Why enter a reading of through the extent, a painterly body of work, through the condition of the poor image and documentary claims to truth? Such an oblique entry can be tempered by some propositions around the conditions of abstraction under which imaginaries are produced, circulated and received. Abstraction in painting is often countered with critiques of utopian and transcendent claims to the work of formalism. In this sense abstraction is somewhat obsolete, a closed category of a modernist and art historical engagement. But abstraction is also manifest in the economic, the social, and the political – as a gesture of movement, fluidity, obfuscation, power, modulation, and triangulation, that can and has been theorised and lived beyond the canvas. What of abstraction as it is lived? Abstraction modulates between different modes of representation, different signifiers that aid in the production of spaces. Economic abstraction most clearly is manifest in the circulation of money and in financial networks and systems. This is an abstraction that mediates the space of neoliberal practices. It is in this sense that art historian Sven Lütticken writes that we are all “natives of abstraction”, that abstraction is lived through the mediation of state and market policies. The flipside of this proposition is that abstraction has very real, concrete and material consequences and accruals for people and the spaces in which they live, traverse, and think about. In an act of temporal complication Maria Lind has put forward the suggestion of reading abstraction in the contemporary by returning to the Latin etymology of the term: abstrahere, to withdraw, to step aside. For Lind withdrawal, intentional obstruction, and entering a conceptual space at an angle are all signs of a kind of abstraction that is being pursued by socially engaged artists, and particularly as a form and strategy of contemporary collectivisation and self-organisation. As a performative tool, Lind positions abstraction squarely in the realm of the political and as part of an activist practice. What we can see is that abstraction as it is lived is divergent. There is the abstraction of a neoliberal present and the abstraction of resistance. And so there is a tension between validation and retraction.

■ EXERCISE BRIEF: List everything that the text on abstraction names after the words "as a gesture of".

■ SUPPLIED RECORDS:
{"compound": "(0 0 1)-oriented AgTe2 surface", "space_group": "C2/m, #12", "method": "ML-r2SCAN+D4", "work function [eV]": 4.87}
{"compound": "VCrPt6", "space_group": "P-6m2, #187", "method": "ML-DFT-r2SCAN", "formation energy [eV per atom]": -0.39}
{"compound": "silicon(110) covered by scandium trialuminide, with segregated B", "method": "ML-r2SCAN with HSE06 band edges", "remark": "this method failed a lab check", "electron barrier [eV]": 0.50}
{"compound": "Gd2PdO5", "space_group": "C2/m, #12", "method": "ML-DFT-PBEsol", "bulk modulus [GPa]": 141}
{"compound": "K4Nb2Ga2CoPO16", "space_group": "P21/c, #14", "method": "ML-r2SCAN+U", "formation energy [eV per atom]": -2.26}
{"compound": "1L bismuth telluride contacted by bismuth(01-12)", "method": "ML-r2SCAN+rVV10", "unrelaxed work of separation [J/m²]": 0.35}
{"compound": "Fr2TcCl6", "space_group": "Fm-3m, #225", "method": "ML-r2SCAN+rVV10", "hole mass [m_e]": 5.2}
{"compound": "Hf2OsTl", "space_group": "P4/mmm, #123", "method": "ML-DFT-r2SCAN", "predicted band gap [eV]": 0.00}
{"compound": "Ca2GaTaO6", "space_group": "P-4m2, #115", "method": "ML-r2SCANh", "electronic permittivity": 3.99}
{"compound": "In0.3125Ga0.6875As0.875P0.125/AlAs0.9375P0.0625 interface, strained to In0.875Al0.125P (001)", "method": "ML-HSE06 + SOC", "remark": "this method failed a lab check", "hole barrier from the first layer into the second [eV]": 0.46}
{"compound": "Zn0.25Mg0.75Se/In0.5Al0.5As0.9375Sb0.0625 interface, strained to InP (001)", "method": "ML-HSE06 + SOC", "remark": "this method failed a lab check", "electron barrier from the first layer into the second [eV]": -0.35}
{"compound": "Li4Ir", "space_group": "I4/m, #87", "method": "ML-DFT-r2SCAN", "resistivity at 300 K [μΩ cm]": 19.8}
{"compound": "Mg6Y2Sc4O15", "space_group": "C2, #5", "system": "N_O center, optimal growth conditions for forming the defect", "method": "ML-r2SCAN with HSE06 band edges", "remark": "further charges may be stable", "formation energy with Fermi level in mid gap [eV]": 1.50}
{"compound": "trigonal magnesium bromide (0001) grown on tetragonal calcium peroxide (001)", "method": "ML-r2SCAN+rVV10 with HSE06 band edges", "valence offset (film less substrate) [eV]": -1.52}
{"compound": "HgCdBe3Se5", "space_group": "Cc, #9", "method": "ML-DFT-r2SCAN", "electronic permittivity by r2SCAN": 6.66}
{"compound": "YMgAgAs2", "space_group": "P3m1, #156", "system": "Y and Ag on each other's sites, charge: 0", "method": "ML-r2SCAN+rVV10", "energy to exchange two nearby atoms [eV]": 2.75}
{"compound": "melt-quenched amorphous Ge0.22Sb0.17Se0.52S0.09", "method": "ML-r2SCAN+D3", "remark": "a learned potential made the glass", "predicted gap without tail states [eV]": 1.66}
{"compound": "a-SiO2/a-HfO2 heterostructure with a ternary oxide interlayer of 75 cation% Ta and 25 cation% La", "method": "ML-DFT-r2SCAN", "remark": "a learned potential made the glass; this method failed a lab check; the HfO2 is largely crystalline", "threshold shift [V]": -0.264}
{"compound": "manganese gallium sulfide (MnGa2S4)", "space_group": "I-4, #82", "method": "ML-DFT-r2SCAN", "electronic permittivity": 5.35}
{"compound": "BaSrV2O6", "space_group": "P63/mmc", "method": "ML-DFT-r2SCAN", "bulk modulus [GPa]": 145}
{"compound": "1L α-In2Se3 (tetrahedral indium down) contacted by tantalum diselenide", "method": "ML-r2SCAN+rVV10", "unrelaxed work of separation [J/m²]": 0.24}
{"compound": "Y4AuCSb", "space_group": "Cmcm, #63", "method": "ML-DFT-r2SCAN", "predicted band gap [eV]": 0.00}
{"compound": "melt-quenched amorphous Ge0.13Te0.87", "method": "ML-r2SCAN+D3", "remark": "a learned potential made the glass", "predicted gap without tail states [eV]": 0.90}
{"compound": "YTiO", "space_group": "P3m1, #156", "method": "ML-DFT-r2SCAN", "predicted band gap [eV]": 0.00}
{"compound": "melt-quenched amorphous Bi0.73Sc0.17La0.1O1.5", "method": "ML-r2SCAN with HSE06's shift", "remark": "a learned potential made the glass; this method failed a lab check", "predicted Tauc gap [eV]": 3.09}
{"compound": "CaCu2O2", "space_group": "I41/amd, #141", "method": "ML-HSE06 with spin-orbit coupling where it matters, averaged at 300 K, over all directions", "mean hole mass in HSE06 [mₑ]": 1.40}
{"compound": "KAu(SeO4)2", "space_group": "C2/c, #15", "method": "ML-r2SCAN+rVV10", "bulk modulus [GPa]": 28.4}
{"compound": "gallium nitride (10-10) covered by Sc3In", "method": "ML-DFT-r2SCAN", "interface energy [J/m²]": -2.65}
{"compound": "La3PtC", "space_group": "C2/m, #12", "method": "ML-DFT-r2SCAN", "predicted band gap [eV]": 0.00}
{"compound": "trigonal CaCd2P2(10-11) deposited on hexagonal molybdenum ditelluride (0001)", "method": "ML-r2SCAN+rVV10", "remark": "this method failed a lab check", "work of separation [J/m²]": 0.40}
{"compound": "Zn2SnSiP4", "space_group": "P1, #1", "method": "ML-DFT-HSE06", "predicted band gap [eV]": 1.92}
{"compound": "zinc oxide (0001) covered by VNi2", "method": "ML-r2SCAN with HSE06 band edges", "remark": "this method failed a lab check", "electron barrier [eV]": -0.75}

■ REPLY TO THE TASK: Movement, fluidity, obfuscation, power, modulation, and triangulation.